* **Instructions to follow**: Only certain lines below are wanted: those starting at the line containing "Formation energy (eV/atom): r2SCAN" and ending at the line containing "0.6299 0.6299 0.2598", both included, each retyped exactly.

★ ★ ★ ★ ★

Computed properties of BaAgZnAs2 (I-4m2)

This crystal was built from BaCuZnAs2 (I-4m2) by replacing Cu by Ag.

Our DFT code relaxed the cell in r2SCAN, with our DFT code's soft PAW datasets, plane waves to 500 eV, Gaussian smearing of 0.1 eV. A copy was also relaxed with PBEsol (our DFT code).

Computing times, on virtual CPUs of a shared Intel Xeon server
Method | k-points | One run
r2SCAN (our DFT code) | 10×10×10 | 2.3 min on 1 CPU
PBEsol (our DFT code) | 10×10×10 | 1.7 min on 1 CPU
rSCAN (VASP) | 10×10×10 | not given
MS-B86bl (VASP) | 10×10×10 | not given
HSE06 (our DFT code) | 8×8×8 | 1.7 min on 8 CPUs
HISS+SOC (our DFT code) | 8×8×8 | 4 min on 16 CPUs
One run is the wall time to compute the 5-atom cell from scratch, at fixed geometry with those k-points, plus any analysis of its bands, orbitals and charges, which differs between methods.

A machine-learned potential finds that this structure, once disturbed, distorts and gains at least 13 meV per atom. The plasma energy is the unscreened one, from the bands' slopes on the Fermi surface, which was sampled on a fine grid of its own, and not on the k-mesh. It is not the plasmon's energy, which is shifted by transitions between bands. Among metals that have been measured, Drude fits to optical data mostly come within 10% of such values for simple and noble metals. They are up to about 40% lower for transition metals and their compounds, and lower still for strongly correlated ones. The mean over directions is a root mean square. The product ρλ of resistivity and mean free path follows from the Fermi surface alone, which was sampled on a fine grid of its own, and not on the k-mesh. It assumes one mean free path λ for all electrons, and gives neither ρ nor λ by itself. The smaller it is, the less resistivity a thin film's or wire's surfaces add. As a guide to real films it is rough: among metals that have been measured, fits to resistivity against thickness match it for some, and are larger for most, at times tenfold. The mean over directions is a harmonic one.

Formation energy (eV/atom): r2SCAN gives −0.633, PBEsol gives −0.549
Volume per atom (Å³): r2SCAN gives 23.40, PBEsol gives 22.26
Drude plasma energy (mean over directions), in eV: r2SCAN gives 3.57, PBEsol gives 3.81
Resistivity times mean free path, ρλ (mean over directions), in 10⁻¹⁶ Ω m²: r2SCAN gives 21.9, PBEsol gives 21.6

It has no band gap in r2SCAN. It has none in HSE06 or HISS+SOC either.

At 0 K, PBEsol finds no imaginary vibration at the zone centre.

The crystal is tetragonal (I-4m2). Its primitive cell in POSCAR format:
BaAgZnAs2
1.0
-4.2834 0 0
0 4.2834 0
2.1417 -2.1417 -6.3768
Ag Zn As Ba
1 1 2 1
Direct
0.25 0.75 0.5
0.75 0.25 0.5
0.6299 0.6299 0.2598
0.3701 0.3701 0.7402
0 0 0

★ ★ ★ ★ ★

* **Written response**:
Formation energy (eV/atom): r2SCAN gives −0.633, PBEsol gives −0.549
Volume per atom (Å³): r2SCAN gives 23.40, PBEsol gives 22.26
Drude plasma energy (mean over directions), in eV: r2SCAN gives 3.57, PBEsol gives 3.81
Resistivity times mean free path, ρλ (mean over directions), in 10⁻¹⁶ Ω m²: r2SCAN gives 21.9, PBEsol gives 21.6

It has no band gap in r2SCAN. It has none in HSE06 or HISS+SOC either.

At 0 K, PBEsol finds no imaginary vibration at the zone centre.

The crystal is tetragonal (I-4m2). Its primitive cell in POSCAR format:
BaAgZnAs2
1.0
-4.2834 0 0
0 4.2834 0
2.1417 -2.1417 -6.3768
Ag Zn As Ba
1 1 2 1
Direct
0.25 0.75 0.5
0.75 0.25 0.5
0.6299 0.6299 0.2598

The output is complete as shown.